Poly(ethylene terephthalate) (PET)-derived plastics are an important fraction of plastic waste. Selective hydrogenolysis of PET to p-xylene (xylene) and ethylene glycol (EG) could partially recover its value as a chemical feedstock. Herein, Cu/Zn-FeOx catalysts were prepared for the conversion of PET to xylene and EG in 1,4-dioxane at 180-200 degrees C. The results showed that Zn in Cu/Zn-FeOx created more Lewis acidic sites and enhanced the dispersion of metallic Cu species by developing a porous structure and promoting the reduction of CuO. Cu-2.0/Zn-1.0-FeOx was much more active than Cu/FeOx for the conversion of PET to xylene at 180 degrees C (yield: 93.7% vs 40.7%) but also for further hydrogenolysis of EG, diminishing EG in products. Cu-1.0/Zn-2.0-FeOx with a lower availability of Cu sites could also achieve a xylene yield of 98.6% and retain more EG (yield: 53.3%). A kinetic study showed that hydrogenolysis of intermediates like p-tolylmethanol but not hydrogenation was the rate-determining step.

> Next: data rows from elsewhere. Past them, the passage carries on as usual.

Simulation summary

According to PBEsol, the (100) vanadium dioxide surface in P1̄ (4.6 Å slab) has an EA of 4.58 eV. At the PET-OMat-S (machine-learned potential) level, the (101̄0) FeCo₃Ni₈ surface in P3̄1m (3.7 Å slab) shows a surface energy γ of 2.47 J/m². At the mBEEF level, the (010) surface of Ag2SiTe3 in Imm2 (12.9 Å film) shows a workfunction of 4.93 eV. At the MACE-MPA-0 (machine-learned potential) level, Ba₂SiSe₄ in P2₁/m shows a volume per atom of 31.8 Å3/atom. According to HSE06, the neutral point defect Va(Ag) in AgSnF₆ in P1̄ (32 atoms per supercell, pure elements as reference) (remark: doubtful: it includes the strain energy of another functional's geometry) has a formation energy E_f of 3.70 eV. At the r²SCAN level, the point defect Te(Se) (next to 2 Hf and 1 V) in a sheet of HfVS₂Se₂ (1-in-12 replacement) shows an electronic density of states near the Fermi level (within about 0.4 eV) of 0.366 states/eV per atom, a DOS spin polarization near E_F of 69.95 %, a net spin magnetisation per cell of 6.62 Bohr magnetons and a highest spin magnetic moment among all atomic sites of 1.396 Bohr magnetons. At the PBEsol level, Ba₃Au₂Ge₄ in C2/m shows an electronic density of states near the Fermi level (within about 0.2 eV) of 0.579 states/eV per atom, a Voigt–Reuss–Hill shear modulus of 29.12 GPa, an E_Hill of 73.75 GPa, a Poisson's ratio (Hill) of 0.266, a polycrystalline longitudinal sound velocity of 3.510 km s⁻¹ and an isotropic aggregate V_S of 1.981 km s⁻¹. According to r²SCAN, the (110) In₃Se₄ surface in C2/m (3.8 Å slab) (remark: doubtful: a missing or small moment may come from starting with too little spin, or none) has an electronic density of states near the Fermi level (within about 0.2 eV) of 0.797 states/eV per atom. According to PBEsol, Au4SnGeSb2 in Imma has an a-axis lattice constant of 8.123 Å, a length of lattice vector b of 11.14 Å, a unit cell dimension c of 7.655 Å, a D_calc of 11.73 g/cm^3, an average nearest-neighbor distance of 2.736 Å and an average distance d_avg from Ge to the 6 nearest atoms of 2.688 Å. At the r2SCAN+rVV10 level, Ti₂Ni₉Sb in P4/mmm shows an electronic density of states near the Fermi level (within about 0.4 eV) of 0.463 states/eV per atom. At the r²SCAN level, the point defect P(Te) in Sc₂Pd₉Te in P4/mmm (1-in-4 replacement) shows an electronic density of states near the Fermi level (within about 0.4 eV) of 0.444 states/eV per atom. At the rVV10 level, Mo substituting for W (next to 5 S and 1 Te) in W3S4Te2 in Cm (1 in 9) shows a calculated width of the largest electronic gap close to E_F of 0.757 eV and a calculated energy of the lowest unoccupied state relative to the highest occupied state of 0.757 eV. According to DSH, the point defect As(Se) (site 2 of 5) in Sn₄S₃Se₅ in P3m1 (1-in-15 replacement) (remark: doubtful: a missing or small moment may come from starting with too little spin, or none) has a calculated width of the largest electronic gap close to E_F of 0.764 eV, a net spin magnetisation per cell of 0.000 Bohr magnetons and a highest spin magnetic moment among all atomic sites of 0.000 Bohr magnetons. At the r2SCAN+SOC level, a (001) slab of YLF (yttrium lithium fluoride) (5.3 Å slab) shows an ionization energy of 9.19 eV. According to optPBE-vdW, a (100) film of BaMgIn3 (about 7 Å thick, with Al for the outermost In) has a workfunction of 3.45 eV. According to OFR2, Fe₃Pt₂Ni₅ in P4/mmm has an electronic density of states near the Fermi level (within about 0.4 eV) of 1.042 states/eV per atom, a DOS spin polarization near E_F of -45.22 % and a highest spin magnetic moment among all atomic sites of 2.813 Bohr magnetons.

Simulation summary

According to r2SCAN, NaGdO2 (I41/amd) has an enthalpy of formation of -2.95 eV atom⁻¹.

At the r2SCAN level, ErMo15C8 (P1) shows an enthalpy of formation of -0.14 eV atom⁻¹.

At the r2SCAN level, Li6Zn6V5SbO24 (P1) shows an enthalpy of formation of -2.21 eV atom⁻¹.

According to r2SCAN+rVV10, trigonal silver sulfide (Ag3S) (P-31m) has an enthalpy of formation of 0.00 eV atom⁻¹.

At the r2SCAN level, trigonal bismuth zirconium telluride (BiZr9Te17) (P3m1) shows an enthalpy of formation of -1.00 eV atom⁻¹.

At the r2SCAN level, tetragonal copper titanium nitride (CuTi35N36) (P4/mmm) shows an enthalpy of formation of -1.88 eV atom⁻¹.

According to r2SCAN, cubic copper mercury selenide (Cu3HgSe4) (P-43m) has an enthalpy of formation of -0.18 eV atom⁻¹.

At the r2SCAN+rVV10 level, tetragonal sodium lithium platinum arsenide (Na4Li2PtAs4) (P4/mnc) shows an enthalpy of formation of -0.48 eV atom⁻¹.

According to HSE06, monoclinic lithium copper gallium oxide (LiCuGa2O4) (P2_1) has an enthalpy of formation of -1.70 eV atom⁻¹.

At the r2SCAN level, tetragonal La2NSe (P4/nmm) shows an enthalpy of formation of -1.80 eV atom⁻¹.

According to r2SCAN, rhombohedral GaN3O6 (R-3c) has an enthalpy of formation of -0.44 eV atom⁻¹.

According to r2SCAN, Ti2TaO2N (Pm) has an enthalpy of formation of -2.21 eV atom⁻¹.

According to r2SCAN, monoclinic Al15C4GaO16 (Pm) has an enthalpy of formation of -2.44 eV atom⁻¹.

At the r2SCAN level, monoclinic Hf10La6NaS20Se6 (C2/m) shows an enthalpy of formation of -2.00 eV atom⁻¹.

At the r2SCAN level, monoclinic B3LiN (P2_1/c) shows an enthalpy of formation of -0.45 eV atom⁻¹.

According to r2SCAN+rVV10, monoclinic titanium niobium selenide (TiNb12Se25) (Pm) has an enthalpy of formation of -0.99 eV atom⁻¹.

First-principles data

Task: estimate the DFT (r2SCAN) result for TlNiGaF6 [P312].
Answer: a-axis lattice constant 5.219 angstrom, lattice constant c 6.057 angstrom and crystal density 5.192 g cm⁻³

Q: What does EAM (force field) give for Mo16AgAu [C2/m] (+1.6% uniaxial strain along [100])?
A: The mean atomic volume is 16.0 Å^3/atom.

First-principles data

Within r²SCAN+rVV10, Gd-doped tetragonal (P42/nmc) HfO2 with Gd on 6.25% of cation sites and compensating vacancies on 1.56% of O sites (in-plane cell vectors of the polar phase's (111) plane scaled by -3% biaxial strain, own orientation of lowest energy, one special quasi-random Hf30Gd2O63 cell) (remark: the tetragonal cell is distorted, and is tetragonal only on average) is found to have a mean Born effective charge of Gd of 4.02 e, a mean Born effective charge of Hf of 5.05 e and a mean Born effective charge of O of -2.53 e.

Within r²SCAN+rVV10, Pca2₁ ZrO2 with 6.25% Gd on cation sites, compensated by vacancies on 1.56% of O sites (film orientation (001), 0% biaxial strain, Zr30Gd2O63 simulation cell, one quasi-random structure) is found to have a mean Born effective charge of Gd of 4.06 e, a mean Born effective charge of Zr of 5.35 e and a mean Born effective charge of O of -2.68 e.

Within r²SCAN+rVV10, polar orthorhombic (Pca21) Hf0.5Zr0.5O2 with Gd on 12.5% of the cation sites and compensating vacancies on 3.12% of the O sites ((001) film at 0% biaxial strain, one quasi-random Hf14Zr14Gd4O62 cell) is found to have a mean Born effective charge of Gd of 4.01 e, a mean Born effective charge of Hf of 5.17 e, a mean Born effective charge of Zr of 5.28 e and a mean Born effective charge of O of -2.62 e.

charge-compensated Gd/Sc co-doped polar orthorhombic ZrO2 (Pca2_1) with Gd on 6.25% and Sc on 6.25% of cation sites and vacancies on 3.12% of O sites (stress-free, Zr28Gd2Sc2O62 SQS supercell, one configuration) was studied in r²SCAN+rVV10 (remark: a more distorted form of the stress-free polar phase is lower), where its mean Born effective charge of Gd equals 4.01 e, its mean Born effective charge of Zr equals 5.31 e, its mean Born effective charge of Sc equals 4.01 e and its mean Born effective charge of O equals -2.66 e.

compound, space group, system, method, remark, result, expt.
MoVS3Se, "P1, no. 1", "Nb_{Mo} (next to 4 S and 2 Se), 1 of 4 replaced", r2SCAN, doubtful: it includes the strain energy of another functional's geometry, energy of substitution -0.77 eV, -
CoPtNi2, "I-4m2, no. 119", "(100) surface, 9.0 Å thick film", PBEsol, -, γ_surf 2.62 J m-2, -
RbNaCdO2, "C2/c, no. 15", "(001) surface, 4.8 Å thick film", PBEsol, -, computed direct band gap 1.691 eV, -
Fe3Al2Ge, "P63/mmc, no. 194", "(10-10) surface, 4.2 Å thick film", HSE06, -, N(E) within ~0.2 eV of EF 0.162 states/eV per atom; spin polarization P close to the Fermi level 30.74 %; maximum local spin moment 2.924 Bohr magnetons, -
rock-salt indium(III) arsenide, -, "Ru_{In}, 1 of 16 replaced", PBEsol, -, N(E) within ~0.4 eV of EF 0.516 states/eV per atom, -
ZrIn3, "I4/mmm, no. 139", "(100) surface, 6.3 Å thick film", LDA, doubtful, N(E) within ~0.2 eV of EF 0.860 states/eV per atom, -
MgHgS2, R-3m, "neutral Mg-on-Hg antisite, 28-atom cell", DD-r2SCANH, -, computed width of the largest electronic gap close to EF 2.828 eV; computed HOMO-LUMO energy gap ΔEHL 2.828 eV, -
Ga3Al4N7, C2/m, "Hg substituting for Al (site 2 of 2), 1 in 16", N12-SX, -, computed width of the largest electronic gap close to EF 1.885 eV; computed HOMO-LUMO energy gap ΔEHL 0.878 eV; total spin magnetic moment of the cell 1 Bohr magnetons; maximum local spin moment 0.185 Bohr magnetons, -
Ti2W3, "R-3m, no. 166", "(0001) surface, 13.7 Å thick film", PBEsol, -, γ_surf 2.83 J m-2, -
zirconium oxide (ZrO2), "P4/nbm, no. 125", -, HSE06, -, lattice parameter along the a axis 5.109 Å; cell length c 5.075 Å; theoretical density 6.178 g/cm^3; average nearest-neighbor distance 2.076 Å; mean Zr–neighbor distance (4 nearest neighbors) 2.127 Å, "ZrO2 (monoclinic, P21/c): density 5.83 g/cm³ (theoretical (fully dense))"
H2MnOCl2, "Pnma, no. 62", -, PBEsol, -, total magnetic moment per atom 0.83 μB per atom, -
MgCd2ZnS4, "R3m, no. 160", -, PBEsol, without LO-TO splitting, maximum zone-center phonon frequency (no LO-TO splitting) 371 cm-1, -
tetragonal AIS, -, -, LDA, doubtful: it includes the strain energy of another functional's geometry, E_form -0.48 eV atom⁻¹, -
Ti6RuAlC4, "P-6m2, no. 187", "neutral Ru_{Ti} (site 1 of 3), 48-atom supercell", r2SCAN, -, average outward displacement of the defect's nearest neighbors 0.015 Å; largest host-atom relaxation distance 0.059 Å, -
Cd2HgS2Te, "Imm2, no. 44", "(100) surface, 12.9 Å thick film", HSE06, -, computed E_gap 1.87 eV, -
CsSrBr3, R-3, "(11-20) surface, 8.1 Å film", sX-LDA, -, ionization potential (IP) 7.35 eV, -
Calculated properties

With optB88-vdW//rev-vdW-DF2, we obtain for Ru(dmpd)2 adsorbed on Ru(10-15) (dmpd: 2,4-dimethylpentadienyl) (remark: the same calculation in rev-vdW-DF2 missed its lab check on binding energies; some starts fell apart, so it may be short-lived) a Gibbs adsorption energy within the harmonic approximation at 200 °C and 10 Pa of -3.23 eV, a Gibbs adsorption energy within the harmonic approximation at 300 °C and 10 Pa of -2.94 eV and a Gibbs adsorption energy within the harmonic approximation at 400 °C and 10 Pa of -2.65 eV. Calculations on the step in which adsorbed CH3OH and adsorbed Cl react to give adsorbed CH3O and adsorbed HCl on Ir(111) with harmonic transition-state theory on rev-vdW-DF2 (remark: this method missed its lab check on barriers) yield a log10 of the forward rate constant in s⁻¹ at 200 °C, per site at unit coverages of 0.3, a log10 of the forward rate constant in s⁻¹ at 300 °C, per site at unit coverages of 2.6, a log10 of the forward rate constant in s⁻¹ at 400 °C, per site at unit coverages of 4.3 and a log10 of the reverse rate coefficient in s⁻¹ per surface site at 300 °C, for unit coverages of the reacting species of 12.0. Calculations on Si in place of one Ti atom 4.6 Å below the Si/Ti-terminated C54-TiSi2(131) surface (axes a < b < c) with BEEF-vdW on rescaled rev-vdW-DF2 geometries (remark: the same calculation in rev-vdW-DF2 missed its lab check on pure metals) yield an energy to replace one titanium atom with silicon using the elemental solids as reservoirs of 3.85 eV. With LAK on r2SCAN geometries, we obtain for Al-substituted ZnO (P63mc, Zn-site dopant fraction 2.08%, dopant density 8.8×10²⁰ cm⁻³) (periodic array of neutral dopants, at the undoped r2SCAN lattice, no spin-orbit coupling) (remark: not checked against measurements) a number of delocalised electrons contributed per dopant of 1.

The lower activation energy for hydrogenolysis over Cu-2.0/Zn-1.0-FeOx than over Cu/FeOx (57.8 vs 65.8 kJmol(-1)) rendered the higher turnover frequency for xylene formation. In situ IR characterization showed that Lewis acidic sites induced by Zn addition were important for the adsorption/activation of O-containing functionalities (i.e., C-OH) of the reaction intermediates and consequently further hydrogenolysis.